Archives For November 30, 1999

You might have read how Danger, the company that manages the Sidekick phone, managed to, uh, lose all its data.  Like *all* of it.  For all customers.  Irrecoverably.

Granted, I’m probably following this story closer than most because I have a Sidekick in my pocket.  (Actually, it’s not in my pocket this instant because it’s plugged in lest it run low on batteries and lose all its data forever.)  I hosted the first developer dinner, when it was still called the Hiptop.  I wrote its first calculator.  (That’s right, it originally shipped without a calculator or an alarm clock.)  I’ve upgraded through four different versions of the handset.  I’ve been a loyal customer.  Even when Sidekick retargeted its marketing to blinged-out rappers, I stuck by its side(kick).

So the fact that they completely blew this totally basic operation is simply infuriating.  I mean, come on.  This isn’t hard stuff.  There are so many spectacular ways for problems to arise, but no backups?  That’s just… demoralizing.

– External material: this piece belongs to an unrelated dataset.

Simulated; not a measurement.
{"formula": "Zr2CP", "space_group": "P6_3/mmc", "property": "relaxed structure and formation energy", "method": {"name": "r²SCAN", "program": "dft", "known_error": "On compounds other than oxides and halides in our tests, it missed measured formation enthalpies by 0.06 eV per atom and volumes by 1.6% on average. Its competing phases and elements may have used any of our builds. Put on one zero, their energies agreed within 0.13 meV per atom in nine of ten, but about one magnetic run in fifty ended in another state."}, "notes": ["A learned potential took the relaxation's first steps, and DFT finished it. No distortion of lower symmetry was looked for, except any that an order of spins or orbitals brings, so the crystal may be unstable against one.", "The hull is built from a list of measured and predicted phases of these elements, in the same method. Most of those were relaxed by a learned potential and then loosely by DFT, which in a few left the potential's cell as it was.", "In our tests the cohesive energies of 22 transition metals missed by 0.4 eV per atom on average, and a compound carries its elements' errors in proportion.", "The states at the Fermi level are averaged over about 0.1 eV.", "The formation energy is relative to ω-Zr (lower in r²SCAN than its usual form), graphite and black P (measured enthalpies usually start from red P or else from white P, which lies higher).", "Our list of phases has no other structure of this formula, so none was compared."], "values": {"formation_energy_eV_per_atom": -1.241, "energy_above_hull_meV_per_atom": 38, "cohesive_energy_eV_per_atom": 6.84, "band_gap_eV": 0.0, "states_at_fermi_level_per_eV_per_atom": 0.42, "unenhanced_sommerfeld_coefficient_mJ_per_K2_per_mol_of_atoms": 0.99, "density_g_per_cm3": 5.91, "volume_Å3_per_atom": 15.84, "magnetic_order": "none", "dimensions_of_bonding": 3, "is_polar": false, "nearest_neighbours_Å": {"Zr–C": 2.37, "Zr–P": 2.67}, "neighbours": {"Zr": "3 C at 2.37 Å, 3 P at 2.67 Å and 10 Zr (3 at 3.24, 6 at 3.47 and 1 at 3.53 Å) [ZrC₃P₃ octahedron, angles 81 to 94°]", "C": "6 Zr at 2.37 Å", "P": "6 Zr at 2.67 Å"}, "lowest_mixture_of_other_formulas": [{"formula": "ZrC", "space_group": "Fm-3m", "share_of_atoms": 0.5, "formation_energy_eV_per_atom": -1.003, "structure_is_from": "the Materials Project"}, {"formula": "ZrP", "space_group": "P6_3/mmc", "share_of_atoms": 0.5, "formation_energy_eV_per_atom": -1.557, "structure_is_from": "the Materials Project"}], "energy_above_that_mixture_meV_per_atom": 38}, "structure": {"cell": {"a": 3.467, "c": 12.172}, "sites": [["Zr", "4f", "1/3", "2/3", 0.6049], ["C", "2a", 0, 0, 0], ["P", "2c", "1/3", "2/3", 0.25]], "relaxed_in": "r²SCAN", "before_relaxation": {"source": "a calculated one from the Alexandria database", "space_group": "P6_3/mmc", "cell": {"a": 3.462, "c": 12.272}, "sites": [["Zr", "4f", "1/3", "2/3", 0.6045], ["C", "2a", 0, 0, 0], ["P", "2c", "1/3", "2/3", 0.25]]}}, "notes_on_the_results": {"notes": ["Through its 3 C and 3 P, Zr shares a face with 1 Zr, edges with 9 Zr, and corners with 9 Zr (Zr–C/P–Zr 136 to 180°).", "No lower state came from starting with parallel spins."]}, "run_times": {"relaxation_and_ground_state": ["The learned potential PET-MAD, first guess at the structure, which DFT may not use (8 atoms): 18 s on 4 vCPUs (AMD EPYC).", "r²SCAN single point, 5 runs (8 atoms): from 5 s (300 k-points, light settings) to 10 s (784 k-points) on 4 vCPUs (AMD EPYC), summing to 39 s.", "r²SCAN relaxation (8 atoms, 363 k-points, 6 steps): 8 s on 4 vCPUs (AMD EPYC).", "r²SCAN single point with band energies (8 atoms, 484 k-points, bands at 180 k-points): 13 s on 4 vCPUs (AMD EPYC).", "Together these used 5.2 vCPU-minutes."]}}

Anyway, why am I taking this depressing walk down memory lane?  So I can say this: I commit to you, loyal Expensify users, that this will never, ever happen to you.  Not on my watch.  (And given that I’m the CEO, my watch is 24/7.)

Here’s why:

Expensify runs three geo-redundant datacenters, located in three different cities using different ISPs, replicated in realtime using distributed two-phase commit transactions.  This means even if two of those cities suddenly fell off the face of the earth, we still wouldn’t lose a single transaction.  Furthermore, we do 2 different nightly backups of the database to a storage volume that itself is backed up many times over — in entirely different datacenters.  All this is encrypted in more ways you can count (including ways that even I don’t have the authority to decrypt), with procedures in place for how to recover from backups or even rebuild the entire site from scratch at a moment’s notice.

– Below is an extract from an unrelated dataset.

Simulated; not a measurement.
{"formula": "Ba4SnS5", "space_group": "I4", "property": "piezoelectric response", "method": {"name": "r²SCAN+rVV10, from the Berry phases and stresses of strained cells, the Born charges and the vibrations at Γ, at 0 K, with the response to a field in r²SCAN", "program": "dft", "known_error": "In our tests of r²SCAN on three crystals like wurtzite, d₃₃ was 2 to 20% from the measured one, and a soft crystal's coefficients, or those whose electrons' and atoms' parts largely cancel, can be much further off."}, "notes": ["The values leave out spin–orbit coupling.", "The remaining notes are on the crystal's structure and ground state.", "The gap in r²SCAN+rVV10 is typically 20 to 30% too narrow, by our tests."], "caution": "Some of these results are doubtful; see the notes after them.", "values": {"largest_longitudinal_e_C_per_m2": null, "largest_longitudinal_d_pC_per_N": null, "largest_shear_d_pC_per_N": null, "size_of_hydrostatic_d_pC_per_N": null, "largest_longitudinal_g_mV_m_per_N": null, "largest_thickness_coupling_k2_percent": null, "largest_shear_thickness_coupling_k2_percent": null, "largest_clamped_film_e31f_C_per_m2": null, "largest_harvesting_figure_GPa": null, "e_C_per_m2": null, "d_pC_per_N": null}, "structure": {"cell": {"a": 9.921, "c": 6.36}, "sites": [["Ba", "8c", 0.1002, 0.2979, 0], ["Sn", "2a", 0, 0, 0.4881], ["S", "2a", 0, 0, 0.0888], ["S", "8c", 0.0968, 0.2942, 0.499]], "relaxed_in": "r²SCAN+rVV10", "starting_structure": "a calculated one from the Alexandria database"}, "ground_state": {"method": "r²SCAN+rVV10", "program": "dft", "energy_above_hull_meV_per_atom": 41, "magnetic_order": "none"}, "notes_on_the_results": {"notes": ["No reliable coefficients were found. The lowest vibration at Γ has a frequency of 6i cm⁻¹, which is within its error of zero, so the calculation can't tell whether the crystal would distort. That vibration's kinetic energy is 65% Sn, 23% S and 11% Ba."]}, "run_times": {"this_property": ["r²SCAN+rVV10 finite-difference Γ-point phonons with their ground state (10 atoms, 45 k-points): 38 s on 16 vCPUs (AMD EPYC).", "r²SCAN DFPT permittivity and Born charges with their ground state (10 atoms, 45 k-points, 6×6×6 k-mesh for the density and further k-points of its own for the field's response): 43 s on 16 vCPUs (AMD EPYC).", "Together these used 22 vCPU-minutes."]}}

Anyway, I don’t know where I’m going with this.  It’s just so absurd for a company like Microsoft to lose *everything* on their customers.  I mean, we back up even our *log files* twice nightly.  To not back up your customer data is downright offensive.  Security and reliability aren’t just good ideas.  They’re obvious ideas.  Obvious ideas that we take incredibly seriously, even other trusted names don’t.